● **Task requirements**
According to the email thread on punched cards below, which rows were used for the letters J through R?

● **Excerpted text**
:::::

If "S" was assigned the 0 and 2 rows because 0 and 1 were too close together, 
then
why was "/" given rows 0 and 1? Does that punch a hole in this theory? GD&R

Bill

On Tue, 2 Jun 2020 14:30:52 -0700, Charles Mills wrote:

>"Laced" (every hold punched) cards were an amusing bulletin board item.
>
>And yes, I believe I heard at the time @Jesse's premise as to why 'S' did not 
>use row 1.
>
>Actually, the alpha codes are as follow:
>
>A - I, row 12 plus rows 1 - 9
>J - R, row 11 plus rows 1 - 9
>S - Z, row 0 plus rows 2 - 9
>
>So you see that if S used row 1 it would have had two adjacent rows punched, 0 
>and 1.
>
>(The rows, from top to bottom, are 12, 11, 0 - 9.)
>
>Non-alphanumeric punches were fairly rare, and column binary was extremely 
>rare.
>
>Object code decks of course contained non-alphanumeric punches. The X'02' that 
>begins each (traditional) object code record, preceding ESD, TXT, RLD or END? 
>I still think of it as "12-2-9.")
>
>Charles
>
>
>-----Original Message-----
>From: IBM Mainframe Discussion List [mailto:IBM-MAIN@LISTSERV.UA.EDU] On 
>Behalf Of Steve Smith
>Sent: Tuesday, June 2, 2020 2:07 PM
>To: IBM-MAIN@LISTSERV.UA.EDU
>Subject: Re: Punched cards and character set
>
>That's plausible, I think.  While there are plenty of adjacent punches in
>the full 256-characters, I'm sure most cards were mostly alphanumeric only,
>and it might pay to make them as strong as possible.  I remember seeing
>some cards that were punched in every position; those were very delicate,
>and definitely couldn't survive a pass through a card reader, regardless of
>the fact they had no validity at all.

:::::

● **Data below**
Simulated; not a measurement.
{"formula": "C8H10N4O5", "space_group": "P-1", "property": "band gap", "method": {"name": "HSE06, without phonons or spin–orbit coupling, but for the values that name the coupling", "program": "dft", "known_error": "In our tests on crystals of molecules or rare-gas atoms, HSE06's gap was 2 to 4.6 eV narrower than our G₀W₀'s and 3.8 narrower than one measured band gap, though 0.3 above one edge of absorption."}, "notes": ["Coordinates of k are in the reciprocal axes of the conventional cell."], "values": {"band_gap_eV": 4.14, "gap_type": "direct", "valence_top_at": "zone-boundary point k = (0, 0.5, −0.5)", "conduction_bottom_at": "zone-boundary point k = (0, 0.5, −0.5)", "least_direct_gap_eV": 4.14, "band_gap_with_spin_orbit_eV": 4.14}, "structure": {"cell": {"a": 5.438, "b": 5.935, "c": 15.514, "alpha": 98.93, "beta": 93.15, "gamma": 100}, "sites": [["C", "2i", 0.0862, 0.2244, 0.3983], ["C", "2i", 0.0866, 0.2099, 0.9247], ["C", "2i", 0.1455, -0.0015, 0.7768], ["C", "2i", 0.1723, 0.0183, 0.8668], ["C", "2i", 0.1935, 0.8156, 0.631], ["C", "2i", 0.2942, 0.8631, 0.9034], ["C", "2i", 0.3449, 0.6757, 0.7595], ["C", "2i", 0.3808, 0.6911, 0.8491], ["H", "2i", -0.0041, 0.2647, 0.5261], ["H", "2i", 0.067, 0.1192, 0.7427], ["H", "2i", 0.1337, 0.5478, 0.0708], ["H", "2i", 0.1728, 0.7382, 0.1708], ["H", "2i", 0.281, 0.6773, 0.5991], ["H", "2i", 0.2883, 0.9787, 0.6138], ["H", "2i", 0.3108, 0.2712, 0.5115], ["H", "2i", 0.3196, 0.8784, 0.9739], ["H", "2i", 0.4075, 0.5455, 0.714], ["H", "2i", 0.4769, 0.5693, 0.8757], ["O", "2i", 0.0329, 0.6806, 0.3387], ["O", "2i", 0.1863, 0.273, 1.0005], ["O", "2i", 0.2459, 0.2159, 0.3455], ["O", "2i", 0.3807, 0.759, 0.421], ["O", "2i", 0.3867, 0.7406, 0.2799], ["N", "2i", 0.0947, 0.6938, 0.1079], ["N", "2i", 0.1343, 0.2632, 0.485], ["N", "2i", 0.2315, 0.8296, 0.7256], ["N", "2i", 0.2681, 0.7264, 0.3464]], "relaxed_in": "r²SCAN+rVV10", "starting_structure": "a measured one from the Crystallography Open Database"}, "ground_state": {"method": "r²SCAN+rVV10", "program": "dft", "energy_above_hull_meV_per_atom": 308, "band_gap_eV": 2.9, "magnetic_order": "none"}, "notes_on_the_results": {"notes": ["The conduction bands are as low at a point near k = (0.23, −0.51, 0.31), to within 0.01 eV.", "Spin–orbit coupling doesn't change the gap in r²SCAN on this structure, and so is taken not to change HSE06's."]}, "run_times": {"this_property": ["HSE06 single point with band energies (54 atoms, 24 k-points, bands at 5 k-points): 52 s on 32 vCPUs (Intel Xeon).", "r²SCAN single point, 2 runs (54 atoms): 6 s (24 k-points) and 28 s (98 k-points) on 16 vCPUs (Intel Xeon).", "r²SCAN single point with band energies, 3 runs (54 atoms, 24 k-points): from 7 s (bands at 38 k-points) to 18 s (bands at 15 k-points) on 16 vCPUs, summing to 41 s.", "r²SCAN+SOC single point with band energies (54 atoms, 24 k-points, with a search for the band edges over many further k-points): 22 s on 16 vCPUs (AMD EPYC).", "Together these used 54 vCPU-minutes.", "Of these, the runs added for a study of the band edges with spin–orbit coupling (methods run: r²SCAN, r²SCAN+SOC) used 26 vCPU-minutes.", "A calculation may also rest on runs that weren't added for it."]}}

:::::

● **Exercise output**
Row 11 plus rows 1 - 9.